Funnily enough, they pointed to the new regulations designed to make
banks smaller. They said that the cost of regulatory compliance was
way out of their budget. Some said well how much do small banks matter,
who really needs them? Well it turns out there are over 5,400 "small"
banks in the US with assets under $1bn. That's 5 trillion dollars!
So the Federal Reserve Bank of Minneapolis, one of the 12 branches of
the US Central Bank, conducted a study
in 2013 to delve into this issue and puts some numbers to all the talk.
The conclusion is decisive: there is no cost-effective way for small
banks to adopt new regulations. Whether hiring staff, re-focusing
existing staff, external consultants, building or buying new IT systems
for a "non-revenue" function weighs heavily on the profitability of
banks at the smaller end of the spectrum (Assets<$50mn), with a single
new hire decreasing the overall Return on Assets by up to 0.23%.

This may not sound like a lot, but 0.23% is HUGE, when you consider
that the Fed Funds Rate
is 0.09%. To make matters worse, the Fed supposed that firms at the
larger end of the spectrum (Assets close to $1bn) will have higher
costs and hire more staff resulting in even greater impact on profitability.
Looking at the Minneapolis Fed's findings below, we see that this puts
374 banks below the minimum profitability threshold of 0.4%!

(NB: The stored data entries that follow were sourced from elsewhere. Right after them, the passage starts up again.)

DFT results

tetragonal strontium zincate (space group No. 122) by r²SCAN+SOC -> band gap Eg including spin-orbit coupling (r2SCAN) 2.52 eV; vs observed: SrZnO2 (Pnma): band gap 3.95 eV (nanostructure, optical absorption edge)
ScOF (space group Pbca) by r²SCAN+SOC -> band gap Eg including spin-orbit coupling (r2SCAN) 5.16 eV
orthorhombic KTlCu2Br4 (space group No. 23) by r²SCAN+SOC -> band gap Eg including spin-orbit coupling (r2SCAN) 2.21 eV
trigonal CsHgScCl6 (space group No. 149) by r²SCAN+SOC -> band gap Eg including spin-orbit coupling (r2SCAN) 3.13 eV
NaSr2AcO4 (space group P2/m) by r²SCAN+SOC -> band gap Eg including spin-orbit coupling (r2SCAN) 3.03 eV
orthorhombic Cu2ZnSiTe2S2 (space group No. 42) by r²SCAN+SOC -> band gap Eg including spin-orbit coupling (r2SCAN) 0.42 eV
tetragonal Tl2PtBrCl5 (space group No. 107) by r²SCAN+SOC -> band gap Eg including spin-orbit coupling (r2SCAN) 1.45 eV
rhombohedral Li3RhO3 (space group No. 148) by r²SCAN+SOC -> band gap Eg including spin-orbit coupling (r2SCAN) 2.03 eV
orthorhombic ordered K0.5Na2.5P (space group No. 71) by r²SCAN+SOC -> band gap Eg including spin-orbit coupling (r2SCAN) 0.32 eV
orthorhombic Ca2HgAs2 (space group No. 36) by r²SCAN+SOC -> band gap Eg including spin-orbit coupling (r2SCAN) 0.64 eV
orthorhombic LaGe3N5 (space group No. 19) by r²SCAN+SOC -> band gap Eg including spin-orbit coupling (r2SCAN) 3.10 eV
tetragonal AgIn2AsS2 (space group No. 119) by r²SCAN+SOC -> band gap Eg including spin-orbit coupling (r2SCAN) 0.26 eV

* bare TiN(100) vs. amorphous HfO2 (6.7 OH nm⁻²), initial uptake of MoO2Cl2 after the inhibitor acetylacetone (enol) (100 Pa; a layer with a one-molecule gap in each cell wherever it stays), P_prec = 10 Pa: transition-state theory on optB88-vdW//r²SCAN+rVV10 (no better than guessing on published processes) (remark: r2SCAN+rVV10 missed its lab check on sticking probabilities; first steps on ideal surfaces, not a film's selectivity; one patch of a glass that a learned potential made; this approach missed its lab check on selectivity; uptake on HfO2 is rough; uptake on TiN(100) is rough) log10 of the uptake rate on TiN(100) over that on HfO2 (250 °C) 0.0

This has astounding implications because it demonstrates that banks
throughout the spectrum are feeling the pain of new regulations on
their profitability. If we extrapolate the costs incurred to larger
banks we seem some interesting results:

Large banks like JP Morgan ($2,500bn of Assets) will need hundreds of
new employees (or IT expenses) to deal with new regulations. A recent
Bloomberg article
highlights Deutsche Bank's EUR 1bn effort for regulatory concerns with
over 1,300 dedicated staff. 1,300 employees that do nothing for the
banks profitability! In the Fed's study, a new regulatory expert would
command a salary of $70k in rural areas and $90k in urban. At a large,
systemically important bank, a regulatory expert might make $100-250k
depending on bank size. This means a bank with $500bn in assets
(ex. Danske Bank/Bank of Nova Scotia) will be spending a minimum of
$50mn to implement new regulations. Sure, it is only 0.01% of total
assets. But if we consider the $223tr of worldwide assets, then that
is a minimum of $22.3bn in additional annual operational costs
globally that should be avoidable. We are looking forward to this challenge.

- Suade Labs (September 2014)

Update! A friend showed me this OECD Working Paper
that put the total cost at 5-15bps (which is roughly $100bn globally).
So basically, it's kind of a big deal.